Michigan Partners with Japan to Share Expertise on Freshwater Preservation

The Michigan Department of Environment, Great Lakes, and Energy (EGLE) and the Department of Lake Biwa and the Environment of the Shiga Prefectural Government of Japan Monday signed an agreement to share knowledge and expertise to protect freshwater bodies and advocate for lake conservation.
285
Liesl Clark, Ishikawa Yasuhisa
Liesl Clark, left, and Ishikawa Yasuhisa signed a memorandum of understanding to share expertise in protecting freshwater resources worldwide. // Photo courtesy of the state of Michigan

The Michigan Department of Environment, Great Lakes, and Energy (EGLE) and the Department of Lake Biwa and the Environment of the Shiga Prefectural Government of Japan Monday signed an agreement to share knowledge and expertise to protect freshwater bodies and advocate for lake conservation.

The memorandum of understanding was signed by Liesl Clark, director of EGLE, and Ishikawa Yasuhisa, Shiga director general, and continues more than 50 years of cooperation between the two governments.
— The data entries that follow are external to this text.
"HSE06-D3(BJ)": -0.78, "rev-vdW-DF2": -0.64, "RPBE": 0.11, "ωB97M-V": -0.83}, "agreement": "The slab's 4 methods with dispersion agree on the sign, and span 0.19 eV, or 23% of r²SCAN+rVV10's value. RPBE, without dispersion, has the opposite sign to r²SCAN+rVV10.", "zero_point_term_to_add_eV": {"r²SCAN+rVV10": 0.03}}, {"quantity": "reaction energy", "definition": "The energy of the path's end less that of the reactants apart. It's negative where the step releases energy. The product is the minimum in which this path ends, and may not be the lowest.", "eV": {"r²SCAN+rVV10": -3.1, "HSE06-D3(BJ)": -3.14, "rev-vdW-DF2": -2.72, "RPBE": -1.97, "ωB97M-V": -3.25}, "agreement": "The slab's 4 methods with dispersion agree on the sign, and span 0.53 eV, or 17% of r²SCAN+rVV10's value. RPBE, without dispersion, has the same sign as r²SCAN+rVV10.", "zero_point_term_to_add_eV": {"r²SCAN+rVV10": 0.05}}], "rate_constants": {"about": "log₁₀ of rates in s⁻¹ over one saddle at one site, by harmonic transition-state theory. Each takes its method's energies, and r²SCAN+rVV10's quantum vibrations of the atoms that the zero-point terms cover, with those under 50 cm⁻¹ raised to that. The spread is that of the methods with dispersion. It isn't the whole error, since tunnelling, other paths, anharmonic motion and the other atoms' entropy are left out. None is given where a barrier is too low for the theory, or from a molecule that the method binds by under 3kT. They haven't been checked against measurements, and aren't rates of growth or etching.", "tables": [{"of": "From the path's start over the saddle. The molecule can desorb instead, so this doesn't rank gases by how readily they react.", "rates": [{"celsius": 150, "log10_per_second": {"r²SCAN+rVV10": 11.5, "HSE06-D3(BJ)": 11.1, "rev-vdW-DF2": 11.5, "RPBE": null, "ωB97M-V": 10.9}, "spread_in_decades": 0.6}, {"celsius": 250, "log10_per_second": {"r²SCAN+rVV10": 11.6, "HSE06-D3(BJ)": 11.3, "rev-vdW-DF2": 11.6, "RPBE": null, "ωB97M-V": 11.1}, "spread_in_decades": 0.5}, {"celsius": 350, "log10_per_second": {"r²SCAN+rVV10": 11.7, "HSE06-D3(BJ)": 11.4, "rev-vdW-DF2": 11.7, "RPBE": null, "ωB97M-V": 11.2}, "spread_in_decades": 0.5}]}, {"of": "Backwards from the path's end over the saddle.", "rates": [{"celsius": 150, "log10_per_second": {"r²SCAN+rVV10": -14.8, "HSE06-D3(BJ)": -16.3, "rev-vdW-DF2": -12.6, "RPBE": -14.1, "ωB97M-V": -17.3}, "spread_in_decades": 4.7}, {"celsius": 250, "log10_per_second": {"r²SCAN+rVV10": -9.6, "HSE06-D3(BJ)": -10.8, "rev-vdW-DF2": -7.8, "RPBE": -9.0, "ωB97M-V": -11.6}, "spread_in_decades": 3.8}, {"celsius": 350, "log10_per_second": {"r²SCAN+rVV10": -6.1, "HSE06-D3(BJ)": -7.0, "rev-vdW-DF2": -4.5, "RPBE": -5.5, "ωB97M-V": -7.7}, "spread_in_decades": 3.2}]}]}, "notes": ["A separate search over sites and conformers found no product of this equation alone that lies more than 0.05 eV below this path's.", "In the potential, 3 of the 19 paths that were found reached the product with no saddle."], "states": {"about": "All of these are r²SCAN+rVV10's, unless a key names another method. An atom's number is its place in the cell, and a bonded neighbour is any atom within about 1.3 times the sum of the covalent radii, which at a saddle can be a mere contact. Energies count from the surface before the step, with any arriving gas far away. An imaginary wavenumber is from DFT's curvature along a direction that the optimiser's model gave, so its size is a lower limit. Stiff vibrations are the harmonic ones above 1300 cm⁻¹, of the atoms around the reacting bonds alone. A slab's gap and edges are those of the whole thin slab at its k-points, surface states and underside included, so they aren't the material's own. Where a molecule has no bound empty level, its LUMO is a state of its box. The dipole is the whole cell's, and is positive where its positive end is on top.", "in_order": [{"state": "the surface before the step", "is": "a minimum", "lengths_Å": {"O123–Zn115": 1.84}, "bonded_neighbours_Å": {"Zn115": "O123 1.84, O107 1.91, O110 1.91", "O123": "Zn115 1.84, Zn99 1.91, Zn102 1.91"}, "bader_charges_e": {"Zn115": 1.25, "O123": -1.24}, "gap_eV": {"r²SCAN+rVV10": 1.26, "HSE06-D3(BJ)": 2.55}, "band_edges_from_the_vacuum_eV": {"r²SCAN+rVV10": {"highest_filled": -5.9, "lowest_empty": -4.64}, "HSE06-D3(BJ)": {"highest_filled": -6.71, "lowest_empty": -4.16}}, "dipole_e_Å": -0.02}, {"state": "the arriving gas", "is": "a molecule of COCl₂", "lengths_Å": {"C129–Cl132": 1.74}, "stiff_vibrations_per_cm": [1856], "bonded_neighbours_Å": {"C129": "O130 1.18, Cl131 1.74, Cl132 1.74", "Cl132": "C129 1.74"}, "bader_charges_e": {"C129": 1.42, "Cl132": -0.14}, "homo_lumo_gap_eV": {"r²SCAN+rVV10": 5.43, "HSE06-D3(BJ)": 6.68}}, {"state": "the path's start", "is": "a minimum", "energy_eV": -0.83, "lengths_Å": {"Cl132–Zn115": 4.14, "C129–O123": 2.65, "C129–Cl132": 1.72, "O123–Zn115": 1.85}, "stiff_vibrations_per_cm": [1723], "bonded_neighbours_Å": {"Zn115": "O123 1.85, O110 1.91, O107 1.91", "O123": "Zn115 1.85, Zn102 1.93, Zn99 1.93", "C129": "O130 1.20, Cl131 1.72, Cl132 1.72", "Cl132": "C129 1.72"}, "bader_charges_e": {"Zn115": 1.25, "O123": -1.25, "C129": 1.39, "Cl132": -0.1, 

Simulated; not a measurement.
{"formula": "Y6BSe5", "space_group": "C2/m", "property": "electric field gradients and quadrupole couplings", "method": {"name": "r²SCAN", "program": "dft", "known_error": "In our tests on 74 crystals, 83 quadrupole couplings of various elements lay typically 10% from the measured ones, and within 25% four times in five, though small ones can be far off."}, "notes": ["The gradients are for atoms at rest. Vzz is the tensor's principal value of largest size. A coupling is the size of eQVzz/h, for the isotope's tabulated quadrupole moment Q (Stone, IAEA, INDC(NDS)-0833, 2021). A site's number counts its element's sites in the structure's order."], "caution": "Some of these results are doubtful; see the notes after them.", "structure": {"cell": {"a": 7.029, "b": 12.119, "c": 7.002, "beta": 109.48}, "sites": [["Y", "4i", 0.2236, 0, 0.7685], ["Y", "8j", 0.2268, 0.1513, 0.2287], ["B", "2a", 0, 0, 0], ["Se", "2d", 0, 0.5, 0.5], ["Se", "4g", 0, 0.3344, 0], ["Se", "4h", 0, 0.1742, 0.5]], "relaxed_in": "r²SCAN", "starting_structure": "a calculated one from the Alexandria database"}, "values": {"sites": {"Y1": {"Vzz_1e21_V_per_m2": -4.78, "asymmetry": 0.04}, "Y2": {"Vzz_1e21_V_per_m2": -5.13, "asymmetry": 0.05}, "B": {"Vzz_1e21_V_per_m2": -0.03}, "Se1": {"Vzz_1e21_V_per_m2": 5.54, "asymmetry": 0.41}, "Se2": {"Vzz_1e21_V_per_m2": -1.04, "asymmetry": 0.38}, "Se3": {"Vzz_1e21_V_per_m2": -2.86, "asymmetry": 0.19}}}, "ground_state": {"method": "r²SCAN", "program": "dft", "energy_above_hull_meV_per_atom": 0, "magnetic_order": "none"}, "notes_on_the_results": {"notes": ["At B, a coarser mesh of k-points changes the gradient by 22%.", "By Löwdin's projections, B's p orbital along the axis of Vzz holds 0.95 electrons, and the two across it 0.95 each on average. These counts move charge from anions to cations, so they compare only between sites with like neighbours, and to about 0.03 electron. In our tests an imbalance of under 0.2 electron followed the gradient poorly.", "At Y1, Y2, Se1, Se2 and Se3, a coarser mesh of k-points may change the gradient by up to a quarter, or by 0.04 × 10²¹ V/m² where it is small.", "At B the asymmetry comes out as 0.78, with Vzz at 48° to its shortest bond (to Y), and 11B's coupling and highest NQR line as 0.026 and 0.014 MHz. Only Vzz is given as a value, and it shows only that the gradient is near zero, since in a metal so small a one may be mostly the k-mesh's noise."]}, "run_times": {"this_property": ["r²SCAN single point with electric field gradients, 2 runs (12 atoms): 15 s (288 k-points) and 27 s (9×9×9 k-mesh) on 16 vCPUs (AMD EPYC).", "r²SCAN single point (12 atoms, 288 k-points): 18 s on 16 vCPUs (AMD EPYC).", "Together these used 16 vCPU-minutes."]}}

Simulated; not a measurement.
{"formula": "Ni5Cu6Zn", "space_group": "Cmmm", "property": "electric field gradients and quadrupole couplings", "method": {"name": "r²SCAN", "program": "our DFT code", "known_error": "In our tests on 74 crystals, 83 quadrupole couplings of various elements lay typically 10% from the measured ones, and within 25% four times in five, though small ones can be far off."}, "notes": ["The gradients are for atoms at rest. Vzz is the tensor's principal value of largest size. A coupling is the size of eQVzz/h, for the isotope's tabulated quadrupole moment Q (Stone, IAEA, INDC(NDS)-0833, 2021). A site's number counts its element's sites in the structure's order."], "caution": "Some of these results are doubtful; see the notes after them.", "values": {"sites": {"Ni1": {"Vzz_1e21_V_per_m2": 1.26, "asymmetry": 0.14, "isotope": "61Ni", "quadrupole_coupling_size_MHz": 4.93, "highest_NQR_line_MHz": 2.47}, "Ni2": {"Vzz_1e21_V_per_m2": null}, "Ni3": {"Vzz_1e21_V_per_m2": -0.58, "asymmetry": 0.45, "isotope": "61Ni", "quadrupole_coupling_size_MHz": 2.27, "highest_NQR_line_MHz": 1.17}, "Cu1": {"Vzz_1e21_V_per_m2": -1.27, "asymmetry": 0.97, "Vzz_axis": "along b", "isotope": "63Cu", "quadrupole_coupling_size_MHz": 6.76, "highest_NQR_line_MHz": 3.87}, "Cu2": {"Vzz_1e21_V_per_m2": 0.97, "asymmetry": 0.3, "Vzz_axis": "along its bonds to Ni and Zn", "isotope": "63Cu", "quadrupole_coupling_size_MHz": 5.15, "highest_NQR_line_MHz": 2.61}, "Zn": {"Vzz_1e21_V_per_m2": -0.29, "asymmetry": 0.11, "isotope": "67Zn", "quadrupole_coupling_size_MHz": 0.864, "highest_NQR_line_MHz": 0.259}}}, "structure": {"cell": {"a": 3.971, "b": 11.913, "c": 5.631}, "sites": [["Ni", "2a", 0, 0, 0], ["Ni", "4i", 0, 0.3338, 0], ["Ni", "4j", 0, 0.3332, 0.5], ["Cu", "4l", 0, 0.5, 0.2451], ["Cu", "8n", 0, 0.1684, 0.2474], ["Zn", "2d", 0, 0, 0.5]], "relaxed_in": "r²SCAN", "starting_structure": "a calculated one from the Alexandria database"}, "ground_state": {"method": "r²SCAN", "program": "our DFT code", "energy_above_hull_meV_per_atom": 88, "magnetic_order": "none"}, "notes_on_the_results": {"notes": ["In 10²¹ V/m², Vzz comes out as +0.14 (asymmetry 0.07) at Ni2. That isn't given as a value, since it changes much with the k-points.", "By Löwdin's projections, Cu1's d orbitals hold 9.77 electrons, and dxy + dx²−y² − (dxz + dyz)/2 − dz² is +0.01, with z along the axis of Vzz; Cu2's d orbitals hold 9.76 electrons, and dxy + dx²−y² − (dxz + dyz)/2 − dz² is −0.01, with z along the axis of Vzz. These counts move charge from anions to cations, so they compare only between sites with like neighbours, and to about 0.03 electron. A positive imbalance makes Vzz more positive, but uneven p orbitals, which aren't counted, often outweigh it.", "The gradient at Ni1 and Ni3 is less sure than the known error says. In our repeats of gradients over 0.3 × 10²¹ V/m² that passed our other checks, our DFT code's and VASP's sizes differed by over a quarter at 17 of 48 sites of Ni and 12 of 44 of Ir, against 4% of all others.", "At Ni1, Ni3 and Zn, a coarser mesh of k-points may change the gradient by up to a quarter, or by 0.04 × 10²¹ V/m² where it is small.", "Where the asymmetry is near 1, Vzz's sign and axis say little.", "The remaining notes are on the crystal's structure and ground state.", "Started from a learned potential's guess instead, DFT relaxes the crystal into another form, with space group Cmmm and 11.07 Å³ per atom, which is 32 meV per atom lower, and which the energy above the hull doesn't count."]}, "run_times": {"this_property": ["Our DFT code, r²SCAN single point with electric field gradients (12 atoms, 1,440 k-points): 59 s on 16 vCPUs (Intel Xeon).", "Our DFT code, r²SCAN single point with electric field gradients (12 atoms, 648 k-points): 1.9 min on 4 vCPUs (Intel Xeon).", "Our DFT code, r²SCAN single point (12 atoms, 648 k-points): 1.8 min on 4 vCPUs (Intel Xeon).", "Together these used 31 vCPU-minutes."]}}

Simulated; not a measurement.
{"formula": "Ba3SiO", "space_group": "Pnma", "property": "Seebeck coefficient against doping and temperature", "of": {"carriers": "electrons"}, "method": {"name": "Boltzmann equation at a constant relaxation time, on HSE06's bands with spin–orbit coupling, as our own script fitted them to its levels and r²SCAN's", "program": "The DFT code and BoltzTraP2 26.3.1", "known_error": "In our tests on 16 doped crystals with gaps under 1 eV in r²SCAN, it missed 66 measured coefficients by 20 μV/K in the median, and nine in ten by under 70."}, "notes": ["BoltzTraP2 interpolated the bands from 187 k-points that symmetry leaves distinct, and misses further points near the edges by about 2 meV.", "The undoped values hang on the gap, and the coefficient above all on the assumption that electrons and holes have the same relaxation time. At 300 K they hold only for a perfect crystal, since a real one's defects can outnumber so few carriers. At 300 K the coefficient can be tens of μV/K off, since the sums count no state over 18 kT from the Fermi level.", "Each mass is that of one parabolic band with as many electrons and the same conductivity or Seebeck coefficient. Those are of the electrons alone, and count the undoped crystal's own among them.", "The values without an axis are for grains of all orientations side by side.", "While one sign of carrier conducts, the coefficient depends on how the relaxation time changes with energy, and not on its length. The second set of values has scattering in proportion to the density of states, which in doped crystals missed measurements by more, nearly always falling short, and sometimes had the wrong sign.", "Doping only moves the Fermi level in the static crystal's bands, which is crude at 10²¹ per cm³. Phonon drag and polarons are left out, and whether the crystal can be so doped or so heated isn't calculated."], "caution": "The crystal's structure or ground state is in some doubt; see the notes after the results.", "structure": {"cell": {"a": 7.574, "b": 10.689, "c": 7.505}, "sites": [["Ba", "4c", 0.0147, 0.25, 0.0726], ["Ba", "8d", 0.2161, 0.0378, 0.7153], ["Si", "4c", 0.4698, 0.25, 0.9904], ["O", "4a", 0, 0, 0]], "relaxed_in": "r²SCAN+rVV10", "starting_structure": "a calculated one from the Materials Project"}, "values": {"net_doping_per_cm3": [1e+18, 1e+19, 1e+20, 1e+21], "seebeck_coefficient_microvolt_per_K": {"300 K": [-381, -196, -75, -33], "600 K": [-469, -305, -151, -60], "900 K": [-134, -334, -211, -86]}, "seebeck_coefficient_with_scattering_by_density_of_states_microvolt_per_K": {"300 K": [-315, -136, -17, -14], "600 K": [-406, -220, -61, -18], "900 K": [-311, -270, -108, -23]}, "seebeck_coefficient_by_axis_microvolt_per_K": {"a": {"300 K": [-387, -202, -85, -34], "600 K": [-486, -322, -169, -69], "900 K": [-168, -359, -232, -101]}, "b": {"300 K": [-378, -191, -60, -31], "600 K": [-461, -285, -124, -45], "900 K": [-201, -318, -178, -61]}, "c": {"300 K": [-382, -200, -100, -34], "600 K": [-465, -337, -187, -65], "900 K": [15, -331, -244, -91]}}, "conductivity_over_relaxation_time_1e18_per_ohm_m_s": {"300 K": [0.07, 0.67, 5.2, 36], "600 K": [0.06, 0.56, 4.8, 34], "900 K": [0.23, 0.53, 4.3, 32]}, "conductivity_over_relaxation_time_by_axis_1e18_per_ohm_m_s": {"a": {"300 K": [0.056, 0.54, 4.7, 41], "600 K": [0.052, 0.49, 4.6, 40], "900 K": [0.22, 0.51, 4.4, 39]}, "b": {"300 K": [0.12, 1.1, 8.1, 35], "600 K": [0.096, 0.89, 6.8, 33], "900 K": [0.3, 0.74, 5.6, 29]}, "c": {"300 K": [0.032, 0.3, 2.7, 31], "600 K": [0.032, 0.29, 2.9, 30], "900 K": [0.18, 0.34, 3.0, 28]}}, "undoped_seebeck_coefficient_microvolt_per_K": {"300 K": -292, "600 K": -102, "900 K": -60}, "undoped_seebeck_coefficient_with_scattering_by_density_of_states_microvolt_per_K": {"300 K": -877, "600 K": -454, "900 K": -302}, "undoped_seebeck_coefficient_by_axis_microvolt_per_K": {"a": {"300 K": -348, "600 K": -128, "900 K": -93}, "b": {"300 K": -559, "600 K": -246, "900 K": -143}, "c": {"300 K": 304, "600 K": 184, "900 K": 102}}, "undoped_conductivity_over_relaxation_time_1e18_per_ohm_m_s": {"300 K": 1.6e-05, "600 K": 0.017, "900 K": 0.22}, "undoped_conductivity_over_relaxation_time_by_axis_1e18_per_ohm_m_s": {"a": {"300 K": 1.3e-05, "600 K": 0.014, "900 K": 0.2}, "b": {"300 K": 2.4e-05, "600 K": 0.023, "900 K": 0.27}, "c": {"300 K": 1.2e-05, "600 K": 0.013, "900 K": 0.18}}, "undoped_carriers_of_each_sign_per_cm3": {"300 K": 150000000000000.0, "600 K": 1.8e+17, "900 K": 2.8e+18}, "fermi_level_above_the_conduction_band_bottom_eV": {"300 K": [-0.05, 0.02, 0.15, 0.42], "600 K": [-0.16, -0.04, 0.12, 0.41], "900 K": [-0.22, -0.12, 0.08, 0.39]}, "conductivity_mass_in_electron_masses": {"300 K": [0.4, 0.42, 0.55, 0.79], "600 K": [0.49, 0.51, 0.59, 0.82], "900 K": [0.59, 0.59, 0.65, 0.88]}, "seebeck_mass_in_electron_masses": {"300 K": [0.42, 0.43, 0.56, 1.1], "600 K": [0.52, 0.53, 0.66, 1.0], "900 K": [0.66, 0.67, 0.76, 1.0]}, "highest_power_factor_over_relaxation_time_1e10_W_per_m_K2_s": {"300 K": 4.6, "600 K": 15, "900 K": 27}, "doping_at_that_power_factor_per_cm3": {"300 K": 6e+20, "600 K": 5e+20, "900 K": 5e+20}, "seebeck_coefficient_at_that_power_factor_microvolt_per_K": {"300 K": -46, "600 K": -89, "900 K": -121}, "with_a_coefficient_of_at_least_100_microvolt_per_K": {"highest_power_factor_over_relaxation_time_1e10_W_per_m_K2_s": {"300 K": 2.8, "600 K": 15}, "doping_at_that_power_factor_per_cm3": {"300 K": 3e+19, "600 K": 4e+20}, "seebeck_coefficient_at_that_power_factor_microvolt_per_K": {"300 K": -127, "600 K": -100}}, "gap_of_these_bands_eV": 0.6}, "ground_state": {"method": "r²SCAN+rVV10", "program": "dft", "energy_above_hull_meV_per_atom": 0, "magnetic_order": "none"}, "notes_on_the_results": {"notes": ["The bands are r²SCAN's, corrected by a fit to HSE06's own levels at 47 k-points. Near the edges the fit misses a point that is left out of it by about 14 meV, on average.", "The bands have a gap of 0.60 eV, against a gap of 0.43 eV in r²SCAN with spin–orbit coupling.", "Within 0.3 eV of their bottom, the conduction bands have minima at Γ (one valley) and at Γ (one valley, 0.18 eV higher). Near the valence band's top the fit misses one of HSE06's own levels by 43 meV.", "The undoped crystal's own electrons and holes change the coefficient by 10 μV/K or more up to 10¹⁸ per cm³ at 600 K and up to 10¹⁹ at 900 K, and the second set's often at heavier doping and lower temperature too. Those values hang on the gap, and on giving electrons and holes the same relaxation time.", "The highest power factor is sought among the dopings of 10¹⁷ to 10²¹ per cm³ that give the coefficient the carriers' own sign, and leave the Fermi level within 0.5 eV of the gap. At 300 and 600 K its coefficient is under 100 μV/K in size, so the carriers' own conduction of heat would leave a poor thermoelectric.", "The remaining notes are on the crystal's structure and ground state.", "In r²SCAN+rVV10, a gap as narrow as this crystal's is often half the real one, or less."]}, "run_times": {"this_property": ["r²SCAN single point, 2 runs (20 atoms): 16 s (3×3×3 k-mesh) and 29 s (72 k-points) on 4 vCPUs (AMD EPYC).", "r²SCAN single point with band energies (20 atoms, 36 k-points, bands at 72 k-points): 24 s on 16 vCPUs (AMD EPYC).", "r²SCAN single point with band energies, 2 runs (20 atoms, 36 k-points): 28 s (bands at 4 k-points) and 31 s (bands at 7 k-points) on 4 vCPUs (AMD EPYC).", "r²SCAN+SOC single point with band energies, 7 runs (20 atoms, 36 k-points): from 23 s (bands at 5 k-points) to 97 s (bands at 66 k-points) on 16 vCPUs (AMD EPYC), summing to 6.5 min.", "Gaussian-process model of a hybrid's correction to the bands, 4 runs: 3 to 4 s each on 4 vCPUs (AMD EPYC), summing to 13 s.", "HSE06+SOC single point with band energies, 4 runs (20 atoms, 8 k-points, light settings): from 3.1 min to 4.9 min (both of those: bands at 12 k-points) on 32 vCPUs (AMD EPYC), summing to 15 min.", "BoltzTraP2, band interpolation and Boltzmann transport (20 atoms, 20 bands, 187 irreducible k-points): 10 s on 4 vCPUs (AMD EPYC).", "BoltzTraP2, band interpolation and search for valleys (20 atoms, 20 bands, 187 irreducible k-points): 6 s on 4 vCPUs (AMD EPYC).", "Together these used 10 vCPU-hours."]}}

“I am honored to be able to continue our longstanding relationship with Shiga, Japan, which reflects the strong bonds our two countries have,” Clark says. “By signing this agreement, we affirm our shared desire for stewardship of our freshwater resources and vow to continue learning from each other for the benefit of the citizens of both countries.”

Under the memorandum, both parties plan to facilitate dialogue and partnership to promote conservation and restoration of lake environments; pursue opportunities for collaboration through a mutual exchange of staff, information, and expertise for sustainable lake management; and affirm the significance of promoting the value of lakes and reservoirs.

“With the rise in population, pollution, and the effects of climate change we’ve seen in recent years, water issues have become an important challenge,” Ishikawa says. “Considering these circumstances and what links us, we thought that we should join forces to tell the world how important lakes and reservoirs are and help advance their protection for current and future generations.”

Lake Biwa is the largest freshwater lake in Japan and takes up one-sixth of the area of Shiga Prefecture. The Great Lakes make up the largest system of freshwater lakes in the world. The Department of Lake Biwa and the Environment of the Shiga Prefectural Government is similar to that of EGLE – both work to protect the environment and public health through water and land management.